OVER the last 18 months all our local parish councils have listened to the case put by Zephyr Investments for a time extension for the Kirkby Moor turbines.

All 15 local parish councils have unanimously objected. Our district and county councillors have objected, as has our MP.

Cumbria Tourism, Cumbria Wildlife, the Federation of Small Businesses, the Friends of the Lake District, the Wainwright Society and many other local organisations and individuals have also objected.

South Lakeland District Council will defend its decision to refuse permission at the eight-day Inquiry beginning on January 22. For the purposes of the inquiry our local parish councils have joined together to form a community group known as Kirkby Moor Protectors in order to give evidence at the inquiry and, like SLDC, will be asking the inspector to dismiss the appeal by Zephyr Investments.

We all recognise the importance of renewable energy and Cumbria, both on and offshore, is playing its part. Applications for wind-farms must now have the backing of the local community and this does not appear to be the case for this application.

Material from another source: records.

First-principles data

[r2SCAN meta-GGA] potassium bismuth niobium oxide KBi₅Nb₄O₁₈ (No. 8) (remark: with most of the surface rearranged): elongation of the equilibrium shape = 1.075
[r2SCAN meta-GGA] V2Ru (I4/mmm): elongation of the equilibrium shape = 1, flatness of the equilibrium shape = 1, mean surface energy of the equilibrium shape = 3.12 J/m², formation energy of a 5 nm particle = -0.056 eV per atom, sphericity of the equilibrium shape = 0.97
[r2SCAN meta-GGA] vanadium molybdenum oxide VMo₂O₆ (No. 136): elongation of the equilibrium shape = 1.27, flatness of the equilibrium shape = 1, mean surface energy of the equilibrium shape = 1.06 J/m², formation energy of a 5 nm particle = -2.171 eV per atom, share of the equilibrium shape on {001} = 0.0 %
[r2SCAN meta-GGA] zirconium tin carbide Zr₃SnC (No. 63): elongation of the equilibrium shape = 1, flatness of the equilibrium shape = 1.17, share of the equilibrium shape on its main form of face = 33.1 %, mean surface energy of the equilibrium shape = 1.77 J/m², formation energy of a 5 nm particle = -0.520 eV per atom, sphericity of the equilibrium shape = 0.93
[r2SCAN meta-GGA] molybdenum arsenide Mo₂As₃ (No. 12): elongation of the equilibrium shape = 1.08, flatness of the equilibrium shape = 1.476, share of the equilibrium shape on its main form of face = 40 %, mean surface energy of the equilibrium shape = 1.03 J/m², formation energy of a 5 nm particle = -0.142 eV per atom, sphericity of the equilibrium shape = 0.85
[r²SCAN+rVV10] cadmium arsenide CdAs₄ (No. 14): elongation of the equilibrium shape = 1.06, flatness of the equilibrium shape = 1.28, share of the equilibrium shape on its main form of face = 22 %, mean surface energy of the equilibrium shape = 0.579 J/m², formation energy of a 5 nm particle = 0.038 eV per atom, sphericity of the equilibrium shape = 0.93
[r²SCAN+rVV10] intermetallic NaAg₈Al₄ (No. 139): elongation of the equilibrium shape = 1, flatness of the equilibrium shape = 1.051, share of the equilibrium shape on its main form of face = 26 %, mean surface energy of the equilibrium shape = 1.22 J/m², formation energy of a 5 nm particle = 0.091 eV per atom, sphericity of the equilibrium shape = 0.97
[r2SCAN meta-GGA] intermetallic V₃Cr₂ (No. 139): elongation of the equilibrium shape = 1.08, flatness of the equilibrium shape = 1, mean surface energy of the equilibrium shape = 2.709 J/m², formation energy of a 5 nm particle = 0.284 eV per atom, sphericity of the equilibrium shape = 0.97
[r2SCAN meta-GGA] scandium aluminum oxide Sc₄Al₂O (No. 139): elongation of the equilibrium shape = 1, flatness of the equilibrium shape = 1.53, share of the equilibrium shape on its main form of face = 35 %, mean surface energy of the equilibrium shape = 1.18 J/m², formation energy of a 5 nm particle = -0.948 eV per atom, sphericity of the equilibrium shape = 0.92
[r²SCAN+rVV10] CdZn3Se4 (P-43m): elongation of the equilibrium shape = 1, flatness of the equilibrium shape = 1, share of the equilibrium shape on its main form of face = 96 %, mean surface energy of the equilibrium shape = 0.53 J/m², formation energy of a 5 nm particle = -0.687 eV per atom, sphericity of the equilibrium shape = 0.916
[r²SCAN+rVV10] La7Ir5 (C2/m): elongation of the equilibrium shape = 1.05, flatness of the equilibrium shape = 1.1, share of the equilibrium shape on its main form of face = 25 %, mean surface energy of the equilibrium shape = 1.039 J/m², formation energy of a 5 nm particle = -0.459 eV per atom, sphericity of the equilibrium shape = 0.93
[r²SCAN+rVV10] sodium zirconium telluride NaZr₃Te₆ (No. 164): elongation of the equilibrium shape = 1, flatness of the equilibrium shape = 2.82, share of the equilibrium shape on its main form of face = 55 %, mean surface energy of the equilibrium shape = 0.35 J/m², formation energy of a 5 nm particle = -0.984 eV per atom, sphericity of the equilibrium shape = 0.77
[r2SCAN meta-GGA] gallium titanium nitride GaTi₃N₂ (No. 194): elongation of the equilibrium shape = 1.47, flatness of the equilibrium shape = 1, share of the equilibrium shape on its main form of face = 45 %, mean surface energy of the equilibrium shape = 1.94 J/m², formation energy of a 5 nm particle = -1.338 eV per atom, sphericity of the equilibrium shape = 0.92
[r2SCAN meta-GGA] intermetallic LiNb₅Ru₆ (No. 71): elongation of the equilibrium shape = 1.02, flatness of the equilibrium shape = 1.019, mean surface energy of the equilibrium shape = 2.32 J/m², formation energy of a 5 nm particle = -0.016 eV per atom, sphericity of the equilibrium shape = 0.95
[r2SCAN meta-GGA] Ti3CuO (Cmcm): elongation of the equilibrium shape = 1.07, flatness of the equilibrium shape = 1.05, share of the equilibrium shape on its main form of face = 33 %, mean surface energy of the equilibrium shape = 2.052 J/m², formation energy of a 5 nm particle = -1.037 eV per atom, sphericity of the equilibrium shape = 0.95
[r2SCAN meta-GGA] intermetallic LiPdSn₂ (No. 160): elongation of the equilibrium shape = 1, flatness of the equilibrium shape = 1.53, share of the equilibrium shape on its main form of face = 23 %, mean surface energy of the equilibrium shape = 0.636 J/m², formation energy of a 5 nm particle = -0.302 eV per atom, sphericity of the equilibrium shape = 0.92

Kirkby Moor Protectors believe that this application to extend the life of ageing, subsidised turbines would appear to be much more in the interest of the wind-farm owners than in the interest of the nation, our national park setting and our local communities.

There have been many reasons given for objection but all objections have referred to the negative effect on the landscape.

Other considerations have referred to the effect on tourism; the inefficiency of the 25-year-old turbines; the effect on close residents; the effect on heritage assets; the 1992 imposition of turbines contrary to the local planning process and subsequent inquiry; the effect on the Site of Special Scientific Interest; the increase in off-shore, more efficient, unsubsidised wind-farms; the possibility of further attempts to 'repower' Kirkby Moor with much bigger turbines; the effect on birds and bats; flooding increased by tracks and concrete installations; the 25-year 'experiment in the national interest' considered to be no longer necessary; the length of time for sought permission (eight years, seven months and five days) coinciding exactly with the end of onshore subsidies; and sentiments that subsidies paid to merchant bank-owned energy producers are unethical.